What guarantee is there we didn't wrap multiple times? Doesn't that
deserve a comment?
+ bytes *= cqm_l3_scale;
+
+ mbm_current->total_bytes += bytes;
+ mbm_current->interval_bytes += bytes;
+ mbm_current->prev_msr = val;
+ diff_time = ktime_ms_delta(cur_time, mbm_current->interval_start);
Here we do a / 1e6
+
+ /*
+ * The b/w measured is really the most recent/current b/w.
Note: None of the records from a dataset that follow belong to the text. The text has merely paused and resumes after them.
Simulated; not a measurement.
{"formula": "GaNbF6", "space_group": "P312", "property": "large polarons", "method": {"name": "r²SCAN, by Fröhlich's model and Feynman's solution of it, from the band masses, the Born charges and the vibrations at Γ", "program": "dft", "known_error": "In our tests on six simple semiconductors and halides, the electrons' coupling lay within 20% of the value that follows from measurements in five (listed by Devreese, arXiv:cond-mat/0004497) and was half of it in CuCl (whose measured phonon we took from memory), and holes, edges of d or f bands and compounds of Pb, Bi or Po weren't tested."}, "notes": ["The remaining notes are on the crystal's structure and ground state.", "The gap of a halide in r²SCAN is typically 25 to 35% too narrow, by our tests."], "caution": "Some of these results are doubtful; see the notes after them.", "values": {"electron_frohlich_coupling": null, "electron_polaron_binding_meV": null, "electron_polaron_mass_m_e": null, "hole_frohlich_coupling": null, "hole_polaron_binding_meV": null, "hole_polaron_mass_m_e": null, "mean_longitudinal_polar_phonon_meV": null}, "structure": {"cell": {"a": 5.3, "c": 5.81}, "sites": [["Ga", "1a", 0, 0, 0], ["Nb", "1d", "1/3", "2/3", 0.5], ["F", "6l", 0.0415, 0.3747, 0.3079]], "relaxed_in": "r²SCAN", "starting_structure": "a calculated one from the Alexandria database"}, "ground_state": {"method": "r²SCAN", "program": "dft", "energy_above_hull_meV_per_atom": 75, "magnetic_order": "none"}, "notes_on_the_results": {"notes": ["A vibration at Γ is imaginary, at 55i cm⁻¹, so the crystal would distort. That vibration's kinetic energy is 55% F and 44% Ga. The model can't be solved with that vibration. ε∞, which doesn't depend on the vibrations, is 2.54."]}, "run_times": {"this_property": ["r²SCAN DFPT Γ-point phonons, permittivity and Born charges with their ground state (8 atoms, 81 k-points, further k-points of its own for the field's response): 17 s on 16 vCPUs (Intel Xeon).", "r²SCAN single point with band energies, 8 runs (8 atoms, 81 k-points): from 7 s (bands at 12 k-points) to 18 s (bands at 98 k-points) on 4 vCPUs (Intel Xeon), summing to 83 s.", "Together these used 10 vCPU-minutes."]}}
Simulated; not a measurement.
{"formula": "Ag5GaAl2", "space_group": "Pbam", "property": "orbital make-up of the electronic states", "method": {"name": "r²SCAN, with Löwdin's projections of the states", "program": "our DFT code", "known_error": "In our tests on 61 crystals, our DFT code and VASP agreed within 0.05 eV on a centre and 1 point on a share nine times in ten, but another choice of orbitals often changes a share by 10 to 60% of itself, and typically moves a centre by 0.1 eV, or by 0.3 for an early metal's d and 0.7 for a metal's p."}, "notes": ["Our DFT code projects the states on free atoms' orbitals, made orthogonal by Löwdin's method, and our own script averages over energy, so counts and shares are approximate.", "A shell's centre is the mean energy of the middle 80% of its filled states, over all its element's atoms, and its marks are the means around their 10% and 90% points. Its count includes its share of the bonds, so a formally empty shell has one too.", "Energies are from the Fermi level, and states are counted down to −12 eV, or −17 for Ga 4s, Ga 4p and Al 3p. A shell may have gaps between its marks, so its centre is a mean and needn't be a level. Weight in a distant band can pull a mark far out, and the centre too.", "Densities of states are of both spins, and are converged to about 5%, except beside narrow peaks and in dips. Those at the Fermi level are averaged over about 0.1 eV, so beside a steep edge they take in its tail.", "The rest of the states lies in shells that aren't named, such as most elements' outer s, or in no orbital, as between the atoms. Most metals' empty p shells aren't projected on, so their neighbours' counts and shares take in part of that weight."], "structure": {"cell": {"a": 5.743, "b": 11.468, "c": 4.016}, "sites": [["Ag", "2a", 0, 0, 0], ["Ag", "4g", 0.0079, 0.2541, 0], ["Ag", "4h", 0.2404, 0.6197, 0.5], ["Ga", "2c", 0, 0.5, 0], ["Al", "4h", 0.2394, 0.8697, 0.5]], "relaxed_in": "r²SCAN", "starting_structure": "a calculated one from the Alexandria database"}, "values": {"filled_shells": {"Ag 4d": {"electrons_per_atom": 9.8, "centre_eV": -5.57, "lower_mark_eV": -6.8, "upper_mark_eV": -4.2}, "Ga 4s": {"electrons_per_atom": 1.3, "centre_eV": -6.69, "lower_mark_eV": -9.7, "upper_mark_eV": -1.3}, "Ga 4p": {"electrons_per_atom": 2.5, "centre_eV": -3.96, "lower_mark_eV": -7.8, "upper_mark_eV": -0.7}, "Al 3p": {"electrons_per_atom": 2.5, "centre_eV": -3.75, "lower_mark_eV": -7.6, "upper_mark_eV": -0.6}}, "states_at_the_fermi_level_per_eV_per_atom": 0.27, "mean_states_per_eV_per_atom_in_ranges_from_the_fermi_level": {"−1.5 to 0 eV": 0.28, "−0.3 to 0 eV": 0.26, "0 to 0.3 eV": 0.3, "0 to 1.5 eV": 0.29}, "shares_at_the_fermi_level_percent": {"Al 3p": 37, "Ga 4p": 14, "Ag 4d": 12, "Ga 4s": 7, "the rest": 30}, "states_at_the_fermi_level_per_eV_per_atom_of_its_element": {"Ag 4d": 0.054, "Ga 4s": 0.15, "Ga 4p": 0.31, "Al 3p": 0.4}}, "ground_state": {"method": "r²SCAN", "program": "our DFT code", "energy_above_hull_meV_per_atom": 59, "magnetic_order": "none"}, "notes_on_the_results": {"notes": ["Within 1.5 eV of the Fermi level the density of states, per eV and atom and averaged over about 0.1 eV, is highest (0.31) at +0.30 eV. Within 1.5 eV of the Fermi level it is lowest (0.22) at +0.55 eV."]}, "run_times": {"this_property": ["Our DFT code, r²SCAN single point with density of states (16 atoms, 162 k-points, 1,152-point k-mesh for the density of states): 74 s on 16 vCPUs (Intel Xeon)."]}}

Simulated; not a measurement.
{"formula": "CaNiSn", "space_group": "Pnma", "property": "Mössbauer parameters", "of": {"nucleus": "119Sn"}, "method": {"name": "r²SCAN", "program": "dft", "known_error": "In our tests its isomer shifts missed 27 measured ones by 0.12 mm/s on average, and its splittings were typically a quarter off, and too large for tin(II)."}, "notes": ["The parameters are for atoms at rest. Velocities are for the γ ray of 23.87 keV. The splitting has the sign of eQVzz, for the excited level's tabulated quadrupole moment Q of −132 mb (Stone, IAEA, INDC(NDS)-0833, 2021).", "The isomer shift is against CaSnO₃ or SnO₂, from the density at the nucleus by a straight line that is fitted to the measured shifts of 27 sites. How well it ranks similar crystals hasn't been tested.", "Spin–orbit coupling is left out, which can move the gradients at and beside Sn. In our tests it moved some heavy elements' by next to nothing, and Bi's in Bi₂Se₃ by over half."], "values": {"sites": {"Sn": {"isomer_shift_mm_per_s": 1.79, "quadrupole_splitting_mm_per_s": -0.65, "Vzz_1e21_V_per_m2": 7.85, "asymmetry": 0.02, "Vzz_axis": "towards a neighbouring Ni"}}}, "structure": {"cell": {"a": 7.351, "b": 4.52, "c": 7.513}, "sites": [["Ca", "4c", 0.0176, 0.25, 0.1879], ["Ni", "4c", 0.3133, 0.25, 0.9077], ["Sn", "4c", 0.1769, 0.25, 0.5856]], "relaxed_in": "r²SCAN", "starting_structure": "a calculated one from the Open Quantum Materials Database"}, "ground_state": {"method": "r²SCAN", "program": "dft", "energy_above_hull_meV_per_atom": 4, "magnetic_order": "none"}, "notes_on_the_results": {"notes": ["By Löwdin's projections, Sn's valence shell holds 1.44 s and 3.23 p electrons, of which the p orbital along the axis of Vzz holds 1.03 electrons, and the two across it 1.10 each on average. These counts move charge from anions to cations, so they compare only between sites with like neighbours, and to about 0.03 electron. In our tests an imbalance of under 0.2 electron followed the gradient poorly. In a few test crystals an s electron was worth about +3.6 mm/s of shift, and a p electron −0.4."]}, "run_times": {"this_property": ["r²SCAN single point with electric field gradients (12 atoms, 720 k-points): 25 s on 16 vCPUs (AMD EPYC).", "r²SCAN single point with electric field gradients (12 atoms, 350 k-points): 39 s on 4 vCPUs (AMD EPYC).", "r²SCAN single point (12 atoms, 350 k-points): 62 s on 4 vCPUs (AMD EPYC).", "Together these used 13 vCPU-minutes."]}}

+ * We wait till enough time has passed to avoid
+ * arthmetic rounding problems.Having it at >=100ms,
+ * such errors would be <=1%.
+ */
+ if (diff_time > 100) {
This could well be > 100e6 instead, avoiding the above division most of
the time.
+ bytes = mbm_current->interval_bytes * MSEC_PER_SEC;
+ do_div(bytes, diff_time);
+ mbm_current->bandwidth = bytes;
+ mbm_current->interval_bytes = 0;
+ mbm_current->interval_start = cur_time;
+ }
+
+ return mbm_current;
+}
How does the above time tracking deal with the event not actually having
been scheduled the whole time?
+static void init_mbm_sample(u32 rmid, enum mbm_evt_type evt_type)
+{
+ struct rmid_read rr = {
+ .value = ATOMIC64_INIT(0),
+ };
+
+ rr.rmid = rmid;
+ rr.evt_type = evt_type;
That's just sad.. put those two in the struct init as well.
+ /* on each socket, init sample */
+ on_each_cpu_mask(&cqm_cpumask, __intel_mbm_event_init, &rr, 1);
+}